Responding to this post, Cafe patron Len writes by e-mail last night:
It seems to me that the government conficated my money for 45 years and now and I am due a return on this. I don’t consider it a free-ride on other people’s money.
I appreciate Len’s sentiment, although I believe that its ethical underpinnings are dubious. It doesn’t obviously follow that because Sam yesterday stole from Len in order to increase Bob’s current income that Sam should therefore today steal from Suzy in order to increase Len’s current income. (Note that my correspondent Len himself classifies – I believe correctly – the money taken from him by Uncle Sam in order to pay out current Social Security expenses to others as “confiscated.”) But I write now not to argue this point.
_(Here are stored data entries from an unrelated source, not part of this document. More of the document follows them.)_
First-principles data

We ran optB88-vdW//rev-vdW-DF2 on the reaction of Al(CH3)* with H* forming Al* and CH4* on Al/Co-terminated CoAl(110) (remark: the same calculation in rev-vdW-DF2 missed its lab check; a lower path, on which other bonds change too, may exist) and found that its barrier height from the separately adsorbed reactants is 2.09 eV.
When a Sn atom (in a molecule with no bond to the surface; bonded to 4 N) of intact adsorbed Sn(NMe2)4 on amorphous SiO2 with 4.1 OH per nm² (coverage 0.69 per nm²) is calculated with HSE06 ΔSCF on r²SCAN+rVV10 geometries (remark: its lab check passed, but had no case like this; one small patch, and a learned potential made the glass; the surface is metastable, as it has a lower form; its calibration, in a metal, may not carry over; at best metastable, as a reacted form is lower), the Sn 3d5/2 core-electron binding energy (CEBE) from the adsorbate-free substrate's vacuum level on a scale anchored to one measured line is 492.51 eV.
We ran r²SCAN on an O atom (bonded to 2 In, 1 Ga and 1 Zn; 3.54 Å from the defect) at an O vacancy holding one H (charge -1; as H on metal; the missing O was bonded to 2 In and 1 Zn; nearest metals In at 2.0 Å, In at 2.1 Å, Zn at 2.4 Å, Ga at 2.8 Å and Ga at 2.9 Å) in InGaZnO4 in the amorphous phase (remark: such values missed their lab check; a learned potential made the glass; metals trap two of the electrons, and in HSE06 such forms are almost never as stable as charge +1) and found that its ¹⁷O C_Q is -2.93 MHz and its electric field gradient asymmetry parameter is 0.33.
When tetrakis(ethylmethylamido)hafnium adsorbed on a full inhibitor layer of acetylacetone (enol) (bound by Hacac → C5H7O2* + ½ H2; 2.7 per nm²) on bare (110) face of tungsten (cell footprint 1.48 nm², gas pressure set to 10 Pa) is calculated with transition-state theory on rev-vdW-DF2//r²SCAN+rVV10 (remark: not checked against measurements; with estimated vibrations), the base-10 logarithm of the equilibrium fractional coverage of the intact adsorbate at 250 °C, without reactions is -10.3.
We ran r²SCAN with spin–orbit coupling + Boltzmann transport with a constant mean free path on Ag2La in #74 (r2SCAN-relaxed structure, a < b < c) (remark: not checked against measurements) and found that its transverse orbital magnetoresistance ratio averaged over three axes for field times mean free path of 100 T nm is 2.7 %, its transverse orbital magnetoresistance ratio averaged over three axes for field times mean free path of 1000 T nm is 67 %, its ordinary (orbital) longitudinal magnetoresistance averaged over three axes at a field–mean-free-path product of 100 T nm is 0.86 % and its ordinary (orbital) longitudinal magnetoresistance averaged over three axes at a field–mean-free-path product of 1000 T nm is 19 %.
We ran harmonic transition-state theory on rev-vdW-DF2 on CCHCHCCCH2CH2CO* dissociation into CCH2CH2CO* and CCHCHC* on Ru(0001) (remark: this method missed its lab check on barriers) and found that its log₁₀ of the forward rate constant kf (s⁻¹) at 200 °C is 7.1, its log₁₀ of the forward rate constant kf (s⁻¹) at 300 °C is 8.1, its log₁₀ of the forward rate constant kf (s⁻¹) at 400 °C is 8.8 and its log10 of the reverse rate constant in s⁻¹ at 300 °C, per site at unit coverages is 2.0.
When interstitial C at the Σ27 35.4° asymmetric GB (1 -4 1)/(-11 -4 5) in fcc Cu (site ranked 10 of 65 by stability with a machine-learned interatomic potential (1 = most stable), 1.23 solute atoms/nm²) is calculated with GGA-PBEsol (remark: not checked against measurements), the ΔE_seg (reference: solute at its most stable site in bulk Cu, negative = favourable) is -0.79 eV.
We ran r²SCAN+rVV10 on NH3 on p(2×1)-O/Mo(110), 0.5 ML O in threefold hollows (adsorbed as the whole molecule, 0.89 per square nanometre) (remark: not checked against measurements) and found that its adsorption energy (negative if bound) is -1.19 eV.
We ran r²SCAN molecular dynamics on a recoiling C atom in SiC in F-43m (bonded to 4 Si, 184-atom cell at 0 K, kicked along [0.32 -0.48 1], 26° from pointing at a bonded neighbour, on a line that passes 0.8 Å from the Si atom 1.7 Å ahead, one trajectory after a recoil of 39.1 eV) and found that its E_pot(t = 2.25 fs) − E_pot(perfect crystal) is 5.52 eV, its E_pot(t = 3.16 fs) − E_pot(perfect crystal) is 11.64 eV, its E_pot(t = 5.16 fs) − E_pot(perfect crystal) is 18.50 eV, its E_pot(t = 7.05 fs) − E_pot(perfect crystal) is 11.48 eV, its E_pot(t = 10.97 fs) − E_pot(perfect crystal) is 13.39 eV and its E_pot(t = 15.82 fs) − E_pot(perfect crystal) is 19.41 eV.
When the iron–iodine neutral-atom pair in isolation (spin treatment: unrestricted, state: lowest found) is calculated with scalar-relativistic r²SCAN, the mean-square total spin ⟨S²⟩ at a distance of 1.3 Å is 3.76, the mean-square total spin ⟨S²⟩ at a distance of 1.4 Å is 3.77, the mean-square total spin ⟨S²⟩ at a distance of 1.5 Å is 3.77, the mean-square total spin ⟨S²⟩ at a distance of 1.6 Å is 3.77, the mean-square total spin ⟨S²⟩ at a distance of 1.8 Å is 3.77 and the mean-square total spin ⟨S²⟩ at a distance of 2 Å is 3.78.
When La_Hf in monoclinic HfO2 (total magnetization (μB): 2 for q = +1, 1 for q = 0) is calculated with DD-r²SCAN (remark: the same atoms are lower as another defect; the host also self-traps holes; such values missed their lab check), the vertical hole photoionization energy of the defect in charge state +1 is 2.25 eV.
When an O atom (neighbours Zn at 1.95 Å (which has 5 O), Zn at 2.04 Å (5 O), In at 2.15 Å (5 O), In at 2.27 Å (5 O); 2.74 Å from the defect) at interstitial H (charge -1; as H on metal; nearest metals In at 1.8 Å, Zn at 2.2 Å, Zn at 2.5 Å, Zn at 3.2 Å and In at 3.3 Å) in a-In–Ga–Zn–O with cation ratio In:Ga:Zn = 5:1:6 is calculated with r²SCAN (remark: not checked against measurements; a learned potential made the glass; usually not the lowest form at this charge; without the cell's charged background, about 0.2 eV higher per unit of positive charge; with the core hole its sign may differ), the ΔEB(O 1s, initial state) with respect to the pristine-film O average is -0.65 eV and the initial-state O 1s core-level binding energy shift relative to the same atom in the defect-free structure is -0.51 eV.
When the gas-phase reaction HfCp(NMe2)3 → HfCp(NMe2)2 + NMe2 is calculated with CCSD(T)//PBE0-D3(BJ) (remark: not checked against measurements), the bond dissociation enthalpy at 298 K is 381.8 kJ/mol.
When Si_Al in RhAl(110) (Al/Rh-terminated, site depth 2.2 Å) is calculated with rev-vdW-DF2, the Si height above the topmost atoms of the clean surface is -2.17 Å, the Si offset from the lattice site is 0.01 Å, the Si–Rh nearest-neighbour distance is 2.41 Å, the net Bader charge of Si is 0.84 e and the maximal displacement magnitude among host atoms is 0.07 Å.
When MoO2⁺ formation from gas-phase MoO3 (e⁻ + MoO3 → MoO2⁺ + O + 2e⁻) is calculated with PBE0-D3(BJ)//ωB97X-D3(BJ) (remark: not checked against measurements), the thermodynamic threshold energy at 0 K is 14.39 eV.
We ran DLPNO-CCSD(T)/CBS//B3LYP-D4 plus ωB97M-V/SMD solvation on the reaction H2O2 + Si(GeH3)(SiH3)2(SiH2OH) → H2O + Si(GeH3)(SiH3)2(OSiH2OH) in aqueous solution (undissociated solutes at 1 mol L⁻¹ in pure water, no explicit solvent molecules) (remark: checked against only a few measurements) and found that its ΔG_rxn at 25 °C is -506.7 kJ/mol.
Calculated properties

Q: What does optB88-vdW on rev-vdW-DF2 geometries give for an ordered monolayer of the carboxylic acid C13H23F3O2 (R-COOH → RCOO* + ½ H2, R = 12,12,12-trifluorododecyl) on bare Mo(110) (4.09 molecules per nm², 2 per cell) (remark: not checked against measurements; noisy by about 0.05 eV)?
A: The substrate work function before coating is 4.85 eV.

Calculated properties

Q: What does DFT-PBEsol give for a foreign Cu atom on the (110) crystal face of Mo (space group Im3̄m, No. 229) (Cu adsorbed on the terrace of unreconstructed stepped (5 4 1̄), with 11.5 Å terraces and step edges parallel to [11̄1], one adatom every 8.1 Å along the step direction) (remark: converged only to about 0.04 eV)?
A: The work function minus that of the bare surface is -0.14 eV.

Task: estimate the DFT-PBEsol result for a foreign Cu atom on the (0001) crystal face of Ru (space group P6₃/mmc, No. 194) (close-packed A step with fourfold microfacet, stepped (011̄9) without reconstruction (A and B steps alternate, average terrace width 10.5 Å), substitutional Cu_Ru in the step-edge row, 8.1 Å of step per Cu) (remark: converged only to about 0.04 eV).
Answer: work function minus that of the bare surface 0.01 eV

Task: estimate the DFT-PBEsol result for a foreign Ag atom on the (100) crystal face of Cu (space group Fm3̄m, No. 225) (Ag adsorbed on the terrace of unreconstructed stepped (9 1̄ 1), with 11.4 Å terraces and step edges parallel to [011], one adatom every 7.6 Å along the step direction) (remark: converged only to about 0.04 eV).
Answer: work function minus that of the bare surface -0.30 eV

DFT results

Sc2GaS in Cmcm, No. 63
functional: DFT-r2SCAN
surface energy for the energetically favored orientation and termination: 0.74 J/m²
work function ϕ of the energetically favoured termination of the easiest-to-form crystal face: 3.20 eV

Ta5Al3C in P63/mcm
functional: DFT-r2SCAN
surface energy for the energetically favored orientation and termination: 2.27 J/m²
work function ϕ of the energetically favoured termination of the easiest-to-form crystal face: 4.59 eV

I write, instead, simply to note that even if Len is 100 percent correct in his ethics – and even if we all, unanimously, agree with him – the point of my earlier essay is unaffected: namely, a system in which everyone lives off of the fruits of everyones’ effort is one that encourages free-riding (as defined here not as a matter of morality but as one of economics). It is a system in which people have incentives to grab too much from the public pot and to put too little in. Whether or not the collective entity “Americans” today – or the entity “United States government” today – has an ethical obligation to make good whatever political promises it made to Len regarding its willingness to now forcibly transfer money from other people to him is an entirely different question.